The embattled Patel, 45, held a news conference Friday on a tarmac at California’s Ontario International Airport, forcing him to yell in order for microphones to pick up his detailing the arrest of the Canadian Ryan Wedding.
“Just to tell you how bad of a guy Ryan Wedding is, he went from an Olympic snowboarder to the largest narco trafficker in modern times,” Patel yelled over the buzz of jet engines. “He is a modern-day El Chapo. He is a modern-day Pablo Escobar.”
Joaquín “El Chapo” Guzmán, 68, is still alive and is considered a modern-day drug trafficker, despite Patel’s suggestion that he is a historical figure. After two escapes in Mexico, he has been in U.S. custody since 2016.
Wedding, 44, has been charged with overseeing the operations of a criminal enterprise and enriching himself with its laundered drug proceeds.

Patel, as he often does, was quick to spin Wedding’s arrest into a political win for the Trump administration. He opened his news conference with a brag.
“Today, we are announcing the capture of another FBI Most Wanted top 10 fugitive, Ryan Wedding,” he began. “That makes six top 10 FBI captures in one year alone. To put that in perspective, that’s two more than the entirety of the prior administration.”
Officials have previously accused Wedding—who competed in the giant slalom snowboarding event at the 2002 Winter Olympics in Salt Lake City, Utah—of smuggling approximately 60 metric tons of cocaine per year between Mexico and Los Angeles via semitrucks. Attorney General Pam Bondi said Wedding’s cocaine operation generated more than $1 billion a year in illegal drug proceeds.

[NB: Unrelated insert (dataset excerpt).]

| Compound | Case | Method | Remark | Result |
|---|---|---|---|---|
| RuAl(110) (clean surface) | surface Ru atom (bonded to 6 Al and 4 Ru, and to C and W of the adsorbate; 0.1 Å above the adsorbate-free surface's top heavy atom; one of 2 alike) beside reacted W(CO)6 (split into C4O4W (on Al and Ru) and 2 × CO (on Ru)), coverage 1.00 per nm² | r²SCAN on r²SCAN+rVV10 geometries | other products may be lower | Q_Bader of Ru (ground state) -1.56 e; final-state Bader charge of Ru, including the core-hole charge -1.48 e; spread of the Ru 3d5/2 initial-state shifts across like atoms (highest minus lowest) 0.22 eV |
| Ru(0001), with a quarter layer of O in hcp hollows (2×2) | surface Ru atom (bonded to O and 9 Ru, and to 2 C of the adsorbate; 0.9 Å below the adsorbate-free surface's top heavy atom) beside intact adsorbed RuCpEt(CO)2, coverage 0.99 per nm² | r²SCAN on r²SCAN+rVV10 geometries | at best metastable, as a reacted form is lower | Q_Bader of Ru (ground state) 0.37 e; final-state Bader charge of Ru, including the core-hole charge 0.04 e |
| an extra Ru atom in amorphous W36Si14N50 | relaxed from the largest voids, mean over sites | r2SCAN | a learned potential made the glass | net Bader charge on Ru at the saddle point of the lowest-barrier jump 0.17 e; V_B(Ru) at the TS of the lowest-E_a hop 17.0 Å^3; atomic magnetic moment of Ru at the saddle of the minimum-barrier hop 0.1 μB; nearest-neighbour distance of Ru at the saddle point of the lowest-barrier hop 2.04 Å |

Wedding, whose aliases include “El Jefe,” “Giant,” and “Public Enemy,” was placed on the FBI’s Most Wanted Fugitives list in March 2025, and the agency eventually offered a $15 million reward for information leading to his capture.
The FBI has previously accused Wedding of smuggling hundreds of kilograms of cocaine from Colombia through Mexico and Southern California to Canada and the United States.
“Wedding went from shredding powder on the slopes at the Olympics to distributing powder cocaine on the streets of U.S. cities and in his native Canada,” Akil Davis, the assistant director of the FBI’s Los Angeles field office, said at a press conference last March.

Wedding is further alleged to have orchestrated “multiple murders” and an attempted murder as part of his drug empire.
According to authorities, a witness who was due to testify against Wedding was shot and killed at a restaurant after Wedding allegedly placed a “bounty” on the individual’s head.
Even Wedding’s official Olympic biography notes how the snowboarder’s life spiraled out of control after he finished 24th in the giant slalom in 2002.

In 2006, he was accused of growing “large quantities of marijuana” at a property in British Columbia, though he was never charged. In May 2010, Wedding was convicted of attempting to buy cocaine from a U.S. government agent in 2008 and was sentenced to four years in prison.
Wedding was later charged in a September 2024 superseding indictment with attempted murder and other counts related to the alleged drug enterprise.